TASK TO CARRY OUT » Copy out, unchanged, every line from the start of the records to the line that contains "According to WC, PtPd3", and stop there.

Stored data entries:
Calculated properties

At the GGA-PBEsol level, orthorhombic ZrTiSiGe in Pmmm shows an average DOS within approximately ±0.2 eV of the Fermi level of 0.540 states/eV per atom.
According to WC, PtPd3 in R-3m has an average DOS within approximately ±0.2 eV of the Fermi level of 1.958 states/eV per atom and a mean Fermi speed of 3.050 10⁵ m/s.
In the lab, FePt (CuAuI type, P4/mmm) shows an ordered moment of 2.8 μB (for Fe, 300 K, ordered, moment parallel to c, neutron diffraction). At the GGA-PBE level, rhombohedral FePt in R-3m shows an average DOS within approximately ±0.2 eV of the Fermi level of 0.755 states/eV per atom, a mean Fermi speed of 4.455 10⁵ m/s, a spin polarization near the Fermi level of -51.23 % and a max. atomic spin moment m<sub>s</sub> of 2.913 μB.
According to GGA-PBEsol, rhombohedral NbMoCSi in R3m ((11-20) in-plane biaxial strain of -1.2%) has an average DOS within approximately ±0.2 eV of the Fermi level of 0.841 states/eV per atom, a mean Fermi speed of 3.603 10⁵ m/s, an energy relative to the unstrained structure of 3.271 meV per atom and a ⟨σ<sub>∥</sub>⟩ (tension positive) of -3.258 GPa.
According to SCAN, Cr3Si-type Mo<sub>3</sub>Si ((110) in-plane biaxial strain of -1%) (remark: doubtful) has an average DOS within approximately ±0.2 eV of the Fermi level of 0.404 states/eV per atom.
At the DFT-LDA level, tetragonal RbCu<sub>4</sub>S<sub>3</sub> in P4/mmm (+3.6% shear deformation between [110] and [001]) shows an average DOS within approximately ±0.2 eV of the Fermi level of 0.502 states/eV per atom.
At the r²SCAN level, a nanosheet of TaNbS<sub>2</sub>Se<sub>2</sub> (+2% uniaxial strain along the shortest lattice vector) shows an average DOS within approximately ±0.2 eV of the Fermi level of 0.484 states/eV per atom.
According to RPBE, tetragonal ZrTi<sub>2</sub>N<sub>2</sub>O in I4mm ((100) in-plane biaxial strain of +0.5%) has an average DOS within approximately ±0.2 eV of the Fermi level of 0.522 states/eV per atom, an energy relative to the unstrained structure of 0.632 meV per atom and a ⟨σ<sub>∥</sub>⟩ (tension positive) of 1.683 GPa.
At the DFT-LDA level, tetragonal LaNi<sub>2</sub>Sn<sub>2</sub> in I4/mmm (P = 2 GPa) shows an average DOS within approximately ±0.2 eV of the Fermi level of 0.770 states/eV per atom.
At the GGA-PBE level, Fe2As in P4/nmm (no spin) shows an average DOS within approximately ±0.2 eV of the Fermi level of 2.048 states/eV per atom.
According to r²SCAN, cubic antiperovskite MgCNi<sub>3</sub> has an average DOS within approximately ±0.2 eV of the Fermi level of 0.839 states/eV per atom.
At the DFT-LDA level, trigonal Nb<sub>2</sub>Si<sub>3</sub>C<sub>5</sub> in P3m1 (in the Ti<sub>2</sub>Si<sub>3</sub>C<sub>5</sub> lattice) shows an average DOS within approximately ±0.2 eV of the Fermi level of 0.367 states/eV per atom.
At the LAK level, hexagonal TaN in P6<sub>3</sub>/mmc (in the MoN lattice) shows an average DOS within approximately ±0.2 eV of the Fermi level of 0.242 states/eV per atom and a mean Fermi speed of 5.290 10⁵ m/s.
According to RPBE, a nanosheet of ReTe<sub>2</sub> has an average DOS within approximately ±0.2 eV of the Fermi level of 0.655 states/eV per atom.
At the GGA-PBEsol level, orthorhombic NbW in Cmmm (uniaxial strain ∥ [010]: +0.75%) shows an average DOS within approximately ±0.2 eV of the Fermi level of 0.613 states/eV per atom, a mean Fermi speed of 7.630 10⁵ m/s, an energy relative to the unstrained structure of 0.516 meV per atom and a uniaxial stress σ (positive in tension) of 1.429 GPa.
According to WC, Ti2TaVSi4 in Pmmm (+1.5% uniaxial strain along [010]) has an average DOS within approximately ±0.2 eV of the Fermi level of 0.530 states/eV per atom.
At the vdW-DF level, orthorhombic FeSb<sub>2</sub> in Pnnm (remark: doubtful) shows an average DOS within approximately ±0.2 eV of the Fermi level of 0.753 states/eV per atom.
According to GGA-PBE, Cd7Sb in P4/mmm (on the lattice of Cd7Ge) (remark: doubtful) has an average DOS within approximately ±0.2 eV of the Fermi level of 0.416 states/eV per atom.
At the GGA-PBEsol level, orthorhombic TaNbS<sub>5</sub> in Amm2 shows an average DOS within approximately ±0.2 eV of the Fermi level of 0.556 states/eV per atom.
At the GGA-PBEsol level, orthorhombic Nb<sub>4</sub>AsP<sub>3</sub> in Pmm2 ((001) in-plane biaxial strain of +1%) shows an average DOS within approximately ±0.2 eV of the Fermi level of 0.144 states/eV per atom, an energy relative to the unstrained structure of 3.493 meV per atom and a ⟨σ<sub>∥</sub>⟩ (tension positive) of 3.695 GPa.
At the AM05 level, Fe3Co4Pt in Cmmm (-2.4% uniaxial strain along [001]) shows an average DOS within approximately ±0.2 eV of the Fermi level of 0.703 states/eV per atom, a spin polarization near the Fermi level of -43.69 % and a max. atomic spin moment m<sub>s</sub> of 2.718 μB.
At the r²SCAN+rVV10 level, trigonal Zr<sub>2</sub>S<sub>3</sub>Te in P3m1 (in the Mo<sub>2</sub>S<sub>3</sub>Te lattice) shows an average DOS within approximately ±0.2 eV of the Fermi level of 0.790 states/eV per atom.
According to GGA-PBE, KLaSi4 in Pmmm has an average DOS within approximately ±0.2 eV of the Fermi level of 0.329 states/eV per atom.
According to LAK, orthorhombic ZrNbSi<sub>4</sub> in Amm2 has an average DOS within approximately ±0.2 eV of the Fermi level of 0.389 states/eV per atom.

Calculated properties

crystal; space group; method; result; experiment
CrVW₂O₈; Cmmm; HSE06; calculated bandgap energy 0.81 eV; -
AgInMo₂O₈; P3̄m1; r²SCAN shifted to the HSE06 gap; "direct absorption edge (α = 1 μm⁻¹) 4.78 eV; calculated absorption edge offset above Eg 0.08 eV; direct absorption edge (α = 10 μm⁻¹) 4.92 eV; α at 589 nm (direct transitions only) 0.00 per μm; η_max of an ideal 0.5 μm thick solar cell (direct transitions only) 0.0 %"; -
Ca₃La₂Pt₄; P2₁/c; r2SCAN; "mean Bader basin volume V_Bader of Ca 13.7 Å^3; mean Bader basin volume V_Bader of La 23.1 Å^3; mean Bader basin volume V_Bader of Pt 33.5 Å^3"; -
Ba₂CoTaO₆; I4/mmm; r²SCAN+U; "nearest-neighbour bond length d(Co–O) 1.91 angstrom; nearest-neighbour bond length d(Ta–O) 1.98 angstrom; nearest-neighbour bond length d(Ba–O) 2.85 angstrom"; -
EuIn₂; P6₃/mmc; r2SCAN; "unscreened intraband plasma energy 1.79 eV; minimum unscreened ħω_p over polarizations 1.33 eV; first (lowest) plasmon energy 11.37 eV; solar absorptance αs (opaque) 44 %; daylight transmission at 10 nm thickness 14 %; hyperbolic bandwidth 0.00 eV"; -
BaCaSiS4; P21/m; r²SCAN+rVV10 shifted to the HSE06 gap; "refractive index n along [010] at λ = 589 nm 2.23; refractive index at 589 nm for light polarized almost perpendicular to the bc plane 2.24; refractive index at 589 nm at 6° to the c axis 2.27"; -
YPd₁₂Sn₃; P4/mmm; r2SCAN; "interband part of Im ε(ω) at a photon energy of 0.5 eV 45; interband part of Im ε(ω) at a photon energy of 0.75 eV 40; interband part of Im ε(ω) at a photon energy of 1 eV 55; interband part of Im ε(ω) at a photon energy of 1.25 eV 41; interband part of Im ε(ω) at a photon energy of 1.5 eV 39; interband part of Im ε(ω) at a photon energy of 2 eV 30"; -
Y₃AuO; Cmcm; r2SCAN; average volume per atom 21.2 Å^3/atom; -
Li₃Nb₇O₁₉; P6₃/m; r2SCAN; "nearest-neighbour bond length d(Li–O) 1.87 angstrom; nearest-neighbour bond length d(Nb–O) 1.91 angstrom"; -
BaMnO₄; P2₁2₁2₁; r²SCAN+U; average volume per atom 15.2 Å^3/atom; BaMnO4 (Pnma): volume 15.10 Å³/atom (diffraction)
Sc₆Zn₃Al; P2₁/m; r2SCAN; "Sc-3d N(EF) per eV per Sc atom 1.03; Zn-3d N(EF) per eV per Zn atom 0.020; Al-3p N(EF) per eV per Al atom 0.15"; -
CsK₂Sr₂Cl₇; C2/m; HSE06; calculated bandgap energy 5.98 eV; -
Pd₈Al₂Si; C2/m; r2SCAN; "unscreened intraband plasma energy 4.19 eV; minimum unscreened ħω_p over polarizations 3.78 eV; first (lowest) plasmon energy 16.31 eV; plasmonic figure of merit −ε′/ε″ at 633 nm 0.25; solar absorptance αs (opaque) 38 %; daylight transmission at 10 nm thickness 26 %"; -
CaW₂Al₄; I4/mmm; r2SCAN; "nearest-neighbour spacing d(Al–Al) 2.64 angstrom; nearest-neighbour spacing d(W–W) 2.66 angstrom; nearest-neighbour bond length d(Ca–Al) 2.90 angstrom"; -
C₆H₃ONCl₄; P1̄; r²SCAN+rVV10; calculated min. direct gap 2.58 eV; -
C₁₈H₁₈N₂O; P2₁; r²SCAN+rVV10; "zz component of the O electric-field-gradient tensor in its principal axis system -17.3 ×10²¹ V/m²; asymmetry parameter of the electric field gradient at O 0.32; absolute value of the nuclear quadrupole coupling constant of oxygen 10.7 MHz; highest O NQR frequency 3.15 MHz"; -
PtCuSb₄; P2₁/c; r2SCAN; "nearest-neighbour bond length d(Cu–Sb) 2.67 angstrom; nearest-neighbour bond length d(Pt–Sb) 2.69 angstrom"; -
Na₂Sc₂PaS₆; C2/m; r2SCAN; "absolute local spin moment on Pa including SOC 0.78 Bohr magnetons; net spin magnetic moment including spin–orbit interaction 0.93 μB per formula unit"; -
CoGeAs; P2₁/c; r2SCAN; "cobalt 3d occupation number per atom 7.9; DOS-weighted average of E − EF over occupied Co 3d states -1.78 eV; germanium 4s occupation number per atom 1.5; DOS-weighted average of E − EF over occupied Ge 4s states -8.07 eV; germanium 4p occupation number per atom 2.6; DOS-weighted average of E − EF over occupied Ge 4p states -3.50 eV"; -
PbAl2S4; Cccm; r2SCAN; "bulk-to-shear modulus ratio 1.74; speed of sound (longitudinal) 4.24 km/s; transverse elastic wave velocity vt 2.42 km/s; mean sound speed 2.69 km/s; θ_Debye 280 K; amorphous limit of the lattice thermal conductivity 0.62 W/(m·K)"; -
Th₂Pt₄BeSi₃; P4̄m2; r2SCAN; "zz component of the Th electric-field-gradient tensor in its principal axis system 9.68 ×10²¹ V/m²; asymmetry parameter of the electric field gradient at Th 0.45; absolute value of the nuclear quadrupole coupling constant of thorium 728 MHz; highest Th NQR frequency 211 MHz; zz component of the Be electric-field-gradient tensor in its principal axis system -0.11 ×10²¹ V/m²; asymmetry parameter of the electric field gradient at Be 0.00"; -
Y₅Se; Cm; r2SCAN; "mean net atomic charge of Y from Bader analysis 0.39 e; mean net atomic charge of Se from Bader analysis -1.68 e"; -
Sc3CuAl3; Imm2; r2SCAN; "zz component of the Cu electric-field-gradient tensor in its principal axis system 4.52 ×10²¹ V/m²; asymmetry parameter of the electric field gradient at Cu 0.01; absolute value of the nuclear quadrupole coupling constant of copper 24.1 MHz; highest Cu NQR frequency 12.0 MHz"; -
Sr₂PtI; P2₁/m; r²SCAN+rVV10; "nearest-neighbour spacing d(Pt–Pt) 2.94 angstrom; nearest-neighbour bond length d(Sr–Pt) 3.04 angstrom; nearest-neighbour bond length d(Sr–I) 3.47 angstrom"; -
FeNbN; P4/nmm; r2SCAN; "CIE 1976 lightness 75; a* (CIELAB colour) 1; CIELAB b* (+ yellow, − blue) 0.00; C* value in CIELAB color space 1"; -
Y₇Ni₂S₂; Imm2; r2SCAN; average volume per atom 23.8 Å^3/atom; -
Li2CePuF8; I-4; HSE06; "maximum absolute site-projected moment within Pu spheres 4.46 Bohr magnetons; maximum absolute site-projected moment within Ce spheres 0.94 Bohr magnetons"; -
Rb3Y2SbTe6; C2/m; r²SCAN+rVV10; "conduction-band density-of-states effective mass 2.7 m0; effective density of states at the conduction band edge at 300 K 1.1e+20 per cm³; energy separation between the two lowest conduction bands 0.08 eV; hole effective mass mh* 1.2 m0; m*_DOS,h 5.3 m0; VB effective density of states at 300 K 3.1e+20 per cm³"; -
Ti2Mo2C3; C2/m; r2SCAN; average volume per atom 11.5 Å^3/atom; -
RbPb₂Br₅; I4/mcm; r²SCAN+rVV10; splitting of the top two valence bands 0.00 eV; -
Ag₂B₄O₇; P1̄; r2SCAN; calculated bandgap energy 2.62 eV; -
Ba₅O(PO₄)₃; P6₃/m; r2SCAN; "ΔE_hull 47 meV atom⁻¹; cohesive energy Ec 5.76 eV/atom; ρ_calc 4.65 g/cm3"; -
Calculated properties

Task: estimate the r²SCAN result for the rubidium sodium iron oxide Rb$_{2}$Na$_{3}$FeO$_{4}$ [Ibam, #72].
Answer: maximum spin magnetic moment on a single atom 3.900 Bohr magnetons

Task: estimate the PET-MAD-S 1.6 (machine-learned potential) result for GeSi4C5 [P3m1] (remark: without LO-TO splitting).
Answer: highest phonon wavenumber at q = 0 (without LO–TO splitting) 907 cm⁻¹

Task: estimate the r²SCAN result for In$_{6}$GaSbAs$_{6}$ [R3m, #160] (1 GPa).
Answer: cell volume per atom 28 Å3/atom

Q: What does MACE-MPA-0 (machine-learned potential) give for the magnesium zinc scandium oxide MgZnSc$_{4}$O$_{8}$ [F$\bar{4}$3m, #216]?
A: The isotropic shear modulus μ (Hill approximation) is 70.24 GPa, the E$_{VRH}$ is 182.1 GPa, the elastic constant C$_{11}$ is 217.8 GPa, the elastic constant C$_{12}$ is 114.4 GPa and the elastic constant C$_{44}$ is 86.24 GPa.

Q: What does PBE+D3 give for Li$_{5}$SbO$_{5}$ [C2/m, #12] (remark: doubtful)?
A: The hole conductivity effective mass (directional harmonic mean) is 1.420 m_e.

Q: What does GGA-PBE give for LaInV2O8 [I-4m2]?
A: The effective mass of electrons is 1.52 m_e.

Q: What does GGA-PBE give for ordered Cd$_{0.5}$Zn$_{0.5}$S [P$\bar{4}$m2, #115]?
A: The lowest zone-center optical phonon frequency (negative if imaginary) is 69.53 cm⁻¹.

Q: What does vdW-DF-cx give for PZT 50/50 [R3m, #160]?
A: The total-energy difference E − E_Pmm2 is -6.78 meV/atom.

Q: What does PET-OMAD-S (machine-learned potential) give for ordered Ge$_{0.25}$Si$_{0.75}$ [P$\bar{4}$m2, #115] (+3.6% equibiaxial strain in (100), other strain components zero)?
A: The lowest zone-center optical phonon frequency (negative if imaginary) is 128.8 cm⁻¹.

Task: estimate the GGA-PBE result for the calcium titanium niobium oxide Ca$_{2}$TiNbO$_{6}$ [P4/mmm, #123] (remark: doubtful: the k-mesh, or the interpolation on it, may be too coarse).
Answer: electronic DOS in a window of about ±0.2 eV centered on the Fermi energy 0.189 states/eV per atom

Task: estimate the GGA-PBEsol result for cubic perovskite rubidium magnesium fluoride [Pm$\bar{3}$m, #221].
Answer: calculated band gap E$_{g}$ 7.1 eV

Q: What does MACE-MPA-0 (machine-learned potential) give for In$_{6}$PAs$_{5}$ [P3m1, #156]?
A: The E$_{f}$ is -0.2 eV per atom.

Q: What does GGA-PBEsol give for Co2Ni2GeSi3 [Pm]?
A: The calculated density is 6.822 g/cm³, the nearest-neighbor distance averaged over all atoms is 2.267 Å, the a-axis length is 5.224 Å, the unit-cell parameter b is 3.152 Å, the length of lattice vector c is 5.796 Å and the angle between the a and c axes of the conventional cell is 90.30 degrees.

Q: What does GGA-PBE give for NiAs-type scandium monotelluride ((0001) in-plane biaxial strain of +2%)?
A: The cell volume per atom is 26 Å3/atom.

Task: estimate the GGA-PBEsol result for LaLuO3 [P3m1].
Answer: bulk modulus B 136 GPa

Q: What does WC give for the platinum titanium silicide Pt$_{4}$TiSi$_{3}$ [Pm, #6]?
A: The electronic DOS in a window of about ±0.2 eV centered on the Fermi energy is 0.352 states/eV per atom.

Task: estimate the mBJ result for HfGe$_{3}$O$_{8}$ [C2/m, #12].
Answer: hole conductivity effective mass (directional harmonic mean) 1.775 m_e

Q: What does MACE-MPA-0 (machine-learned potential) give for NaBiS2 [R-3m] (+2.25% biaxial strain in the (0001) plane, other dimensions held)?
A: The total energy per atom referenced to zero strain is 7.827 meV/atom and the average in-plane normal stress (+ tensile, − compressive) is 2.167 GPa.

Q: What does GGA-PBE give for the tantalum niobium carbide Ta$_{2}$Nb$_{4}$C$_{3}$ [P$\bar{3}$m1, #164] (remark: doubtful)?
A: The electronic DOS in a window of about ±0.2 eV centered on the Fermi energy is 0.330 states/eV per atom.

Q: What does GGA-PBEsol give for CoPtGeSi [Pm]?
A: The electronic DOS in a window of about ±0.2 eV centered on the Fermi energy is 0.230 states/eV per atom.

Task: estimate the PET-OMAD-S+D3(BJ) (machine-learned potential) result for ordered Mg$_{0.5}$Zn$_{0.5}$O [Cm, #8] ((001) in-plane biaxial strain of +1.5%).
Answer: total energy per atom referenced to zero strain 2.735 meV/atom and average in-plane normal stress (+ tensile, − compressive) 2.495 GPa

Task: estimate the r²SCAN result for nickel(II) oxide [P6$_{3}$/mmc, #194].
Answer: total magnetic moment per atom 0.0 μB/atom

Q: What does GGA-PBE give for cotunnite-type zirconium dioxide?
A: The calculated density is 6.603 g/cm³, the nearest-neighbor distance averaged over all atoms is 2.164 Å, the a-axis length is 5.603 Å, the unit-cell parameter b is 3.376 Å, the length of lattice vector c is 6.553 Å and the d$_{min}$(Zr–any atom) is 2.162 Å.
As measured, ZrO2 (phase not stated) has a density of 5.76 g/cm³.

Q: What does HSE give for ScBN2 [R3m] (on the lattice of InBN2)?
A: The calculated minimum direct band gap is 3.874 eV.

Task: estimate the GGA-PBEsol result for lanthanum oxyfluoride [F$\bar{4}$3m, #216].
Answer: static dielectric constant 16

Q: What does LDA give for the barium tin zirconium oxide BaSnZr$_{2}$O$_{6}$ [Pmm2, #25]?
A: The cell volume per atom is 14 Å3/atom.

Task: estimate the PET-OMAD-S (machine-learned potential) result for the hafnium niobium nitride HfNbN$_{2}$ [C2/m, #12].
Answer: E$_{f}$ -1.4 eV per atom

Task: estimate the PET-MAD-S 1.6+D3(BJ) (machine-learned potential) result for GaSc2N3 [P-3m1].
Answer: elastic constant C$_{44}$ 111.6 GPa, ν$_{H}$ 0.257, longitudinal sound velocity v$_{l}$ (polycrystalline) 8.675 km s⁻¹, v$_{t}$ (polycrystal) 4.959 km s⁻¹ and elastic Debye temperature θ$_{D}$ 748.9 K

Task: estimate the GGA-PBEsol result for rock-salt yttrium monotelluride [Fm$\bar{3}$m, #225].
Answer: cell volume per atom 28 Å3/atom
Measurements on it find a volume of 28.57 Å³/atom (diffraction).

Task: estimate the GGA-PBEsol result for titanium monosilicide [Cmmm, #65] (shear strain of +2.25% between the [010] and [001] directions).
Answer: electronic DOS in a window of about ±0.2 eV centered on the Fermi energy 0.554 states/eV per atom, average Fermi velocity 4.412 10⁵ m/s, total energy per atom referenced to zero strain 0.065 meV/atom and tangential stress 0.181 GPa

Q: What does rigid-ion Morse (force field) give for Zr3GeO8 [Immm]?
A: The isotropic shear modulus μ (Hill approximation) is 115.9 GPa and the E$_{VRH}$ is 302.8 GPa.

Task: estimate the GLLB-SC result for TiSi$_{2}$C$_{3}$ [P3m1, #156] ((0001) in-plane biaxial strain of -1.5%).
Answer: hole conductivity effective mass (directional harmonic mean) 0.864 m_e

RESPONSE TO THIS TASK »
Calculated properties

At the GGA-PBEsol level, orthorhombic ZrTiSiGe in Pmmm shows an average DOS within approximately ±0.2 eV of the Fermi level of 0.540 states/eV per atom.
According to WC, PtPd3 in R-3m has an average DOS within approximately ±0.2 eV of the Fermi level of 1.958 states/eV per atom and a mean Fermi speed of 3.050 10⁵ m/s.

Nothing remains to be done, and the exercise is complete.